### Your objective
According to the excerpted text on Úgwú personal names, which table lists the names whose meanings are unknown?
START Excerpted text
This kind of reason and the fulfilment of other personal aspirations by Úgwú have led the people to bear Úgwú associated names. Among other reasons is to recognise the transcendent power and assistance of Úgwú or to ward-off the possible evil spirit from attacking a person. As it is argued among the people, 'a person's name "follows him or her"'. In other words, a person's destiny as it relates to success and failure could be tied to their names. This belief is deeply entrenched in Nsukka, and indeed in other Igbo subcultures. Úgwú personal names with their meanings are tabulated in Table 1 to Table 4, while Table 5 lists the Úgwú personal names whose meanings are unknown.

 

 

 

 

 

 

It is interesting to know that in spite of the burgeoning influence mainly from Christianity and Islam in Nsukka, many of the above personal names have changed forms but have not been entirely abandoned. Our informant, Onyishi Al' nwa Ezugwu or Eze-ugwu11 pointed out that his surname Eze + ugwu was shortened from Eze + ugwu + onah. What he claimed to be his original name agrees with the combination of three compound words as seen in Table 2. However, shreds of evidence abound as a growing number of people in Nsukka and indeed the entire Igbo abandon their Igbo names for mainly Western names (Nkamigbo 2019). Despite this new development, Úgwu ́ personal names and its numerous variants are functioning as patronyms and not forenames for a good number of people in the area. This trend was conveyed in the study of Ala names by Mmadike (2014) who observed how Ala names ceased to be borne as forenames since the advent of Christianity in Igbo land. Following this trajectory and pattern, Nsukka Christians or Muslims bear Úgwú names as surnames keeping their Christian or Islamic names as first names, for example, Lawrence Ugwuanyi, Christain Ugwueze, Ismail Ugwu, et cetera. Those with compound forms like Ugwu + awoke, et cetera, now bear Ugwu or Awoke but not both.
END Excerpted text
START Material supplied
Relaxed structures: Y2HfZrN4

One point defect at a time was put into Y2HfZrN4: Hf-on-Y antisite (site 2 of 2); Y-on-Hf antisite; Zr-on-Hf antisite. The perfect cell has 32 atoms. Its lattice was held, and the atoms relaxed.

Y2HfZrN4 (P2/m), relaxed in r2SCAN:
{"group": "P2/m", "cell": {"a": 5.738, "b": 3.311, "c": 5.803, "beta": 109.21}, "sites": [["Hf", "1f", 0, 0.5, 0.5], ["N", "2m", 0.239, 0, 0.7272], ["N", "2n", 0.2536, 0.5, 0.271], ["Y", "1a", 0, 0, 0], ["Y", "1e", 0.5, 0.5, 0], ["Zr", "1g", 0.5, 0, 0.5]]}

Y2HfZrN4 (P2/m), relaxed in PBEsol:
{"group": "P2/m", "cell": {"a": 5.696, "b": 3.287, "c": 5.763, "beta": 109.22}, "sites": [["Hf", "1f", 0, 0.5, 0.5], ["N", "2m", 0.2398, 0, 0.7279], ["N", "2n", 0.254, 0.5, 0.2706], ["Y", "1a", 0, 0, 0], ["Y", "1e", 0.5, 0.5, 0], ["Zr", "1g", 0.5, 0, 0.5]]}

A neutral Hf-on-Y antisite (site 2 of 2) in Y2HfZrN4 (P2/m), 32-atom cell, relaxed in r2SCAN:
{"group": "C2/m", "cell": {"a": 11.476, "b": 13.244, "c": 6.685, "beta": 124.94}, "sites": [["Hf", "2a", 0, 0, 0], ["Hf", "2c", 0, 0, 0.5], ["Hf", "2d", 0, 0.5, 0.5], ["Hf", "4h", 0, 0.2504, 0.5], ["N", "4i", 0.2409, 0, 0.7279], ["N", "4i", 0.2498, 0, 0.2606], ["N", "8j", 0.0052, 0.1204, 0.2625], ["N", "8j", 0.006, 0.3744, 0.2744], ["N", "8j", 0.2409, 0.2498, 0.7286], ["Y", "2b", 0, 0.5, 0], ["Y", "4g", 0, 0.2494, 0], ["Y", "8j", 0.2492, 0.1246, 0.9996], ["Zr", "8j", 0.2487, 0.1244, 0.4971]]}

A neutral Hf-on-Y antisite (site 2 of 2) in Y2HfZrN4 (P2/m), 32-atom cell, relaxed in PBEsol:
{"group": "C2/m", "cell": {"a": 11.393, "b": 13.147, "c": 6.637, "beta": 124.92}, "sites": [["Hf", "2a", 0, 0, 0], ["Hf", "2c", 0, 0, 0.5], ["Hf", "2d", 0, 0.5, 0.5], ["Hf", "4h", 0, 0.2499, 0.5], ["N", "4i", 0.2414, 0, 0.7284], ["N", "4i", 0.2497, 0, 0.2604], ["N", "8j", 0.0052, 0.1205, 0.2619], ["N", "8j", 0.0061, 0.3744, 0.2736], ["N", "8j", 0.2414, 0.2497, 0.729], ["Y", "2b", 0, 0.5, 0], ["Y", "4g", 0, 0.2494, 0], ["Y", "8j", 0.2495, 0.1247, 0.9998], ["Zr", "8j", 0.249, 0.1246, 0.4976]]}

A neutral Y-on-Hf antisite in Y2HfZrN4 (P2/m), 32-atom cell, relaxed in r2SCAN:
{"group": "C2/m", "cell": {"a": 11.476, "b": 13.244, "c": 6.685, "beta": 124.94}, "sites": [["Hf", "2c", 0, 0, 0.5], ["Hf", "4h", 0, 0.2497, 0.5], ["N", "4i", 0.2414, 0, 0.7299], ["N", "4i", 0.2491, 0, 0.2639], ["N", "8j", 0.0059, 0.1241, 0.2739], ["N", "8j", 0.007, 0.3689, 0.265], ["N", "8j", 0.2411, 0.25, 0.729], ["Y", "2a", 0, 0, 0], ["Y", "2b", 0, 0.5, 0], ["Y", "2d", 0, 0.5, 0.5], ["Y", "4g", 0, 0.2477, 0], ["Y", "8j", 0.2497, 0.3748, 0.0001], ["Zr", "8j", 0.2498, 0.3749, 0.4988]]}

A neutral Y-on-Hf antisite in Y2HfZrN4 (P2/m), 32-atom cell, relaxed in PBEsol:
{"group": "C2/m", "cell": {"a": 11.393, "b": 13.147, "c": 6.637, "beta": 124.92}, "sites": [["Hf", "2c", 0, 0, 0.5], ["Hf", "4h", 0, 0.2496, 0.5], ["N", "4i", 0.2418, 0, 0.7302], ["N", "4i", 0.2493, 0, 0.264], ["N", "8j", 0.0059, 0.1241, 0.2732], ["N", "8j", 0.007, 0.3692, 0.2646], ["N", "8j", 0.2415, 0.25, 0.7294], ["Y", "2a", 0, 0, 0], ["Y", "2b", 0, 0.5, 0], ["Y", "2d", 0, 0.5, 0.5], ["Y", "4g", 0, 0.2476, 0], ["Y", "8j", 0.2497, 0.3748, 0.0001], ["Zr", "8j", 0.2498, 0.3749, 0.4988]]}

A neutral Zr-on-Hf antisite in Y2HfZrN4 (P2/m), 32-atom cell, relaxed in r2SCAN:
{"group": "C2/m", "cell": {"a": 11.476, "b": 13.244, "c": 6.685, "beta": 124.94}, "sites": [["Hf", "2c", 0, 0, 0.5], ["Hf", "4h", 0, 0.2499, 0.5], ["N", "4i", 0.241, 0, 0.7287], ["N", "4i", 0.2448, 0.5, 0.7321], ["N", "8j", 0.0059, 0.1247, 0.2733], ["N", "8j", 0.0062, 0.373, 0.2703], ["N", "8j", 0.241, 0.2502, 0.7288], ["Y", "2a", 0, 0, 0], ["Y", "2b", 0, 0.5, 0], ["Y", "4g", 0, 0.2496, 0], ["Y", "8j", 0.2493, 0.3752, 0.9991], ["Zr", "2d", 0, 0.5, 0.5], ["Zr", "8j", 0.2491, 0.3753, 0.4993]]}

A neutral Zr-on-Hf antisite in Y2HfZrN4 (P2/m), 32-atom cell, relaxed in PBEsol:
{"group": "C2/m", "cell": {"a": 11.393, "b": 13.147, "c": 6.637, "beta": 124.92}, "sites": [["Hf", "2c", 0, 0, 0.5], ["Hf", "4h", 0, 0.25, 0.5], ["N", "4i", 0.2415, 0, 0.7292], ["N", "4i", 0.2445, 0.5, 0.7319], ["N", "8j", 0.0059, 0.1248, 0.2726], ["N", "8j", 0.0061, 0.3734, 0.27], ["N", "8j", 0.2415, 0.2502, 0.7292], ["Y", "2a", 0, 0, 0], ["Y", "2b", 0, 0.5, 0], ["Y", "4g", 0, 0.2497, 0], ["Y", "8j", 0.2495, 0.3751, 0.9993], ["Zr", "2d", 0, 0.5, 0.5], ["Zr", "8j", 0.2493, 0.3752, 0.4995]]}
END Material supplied
### Result below
Table 5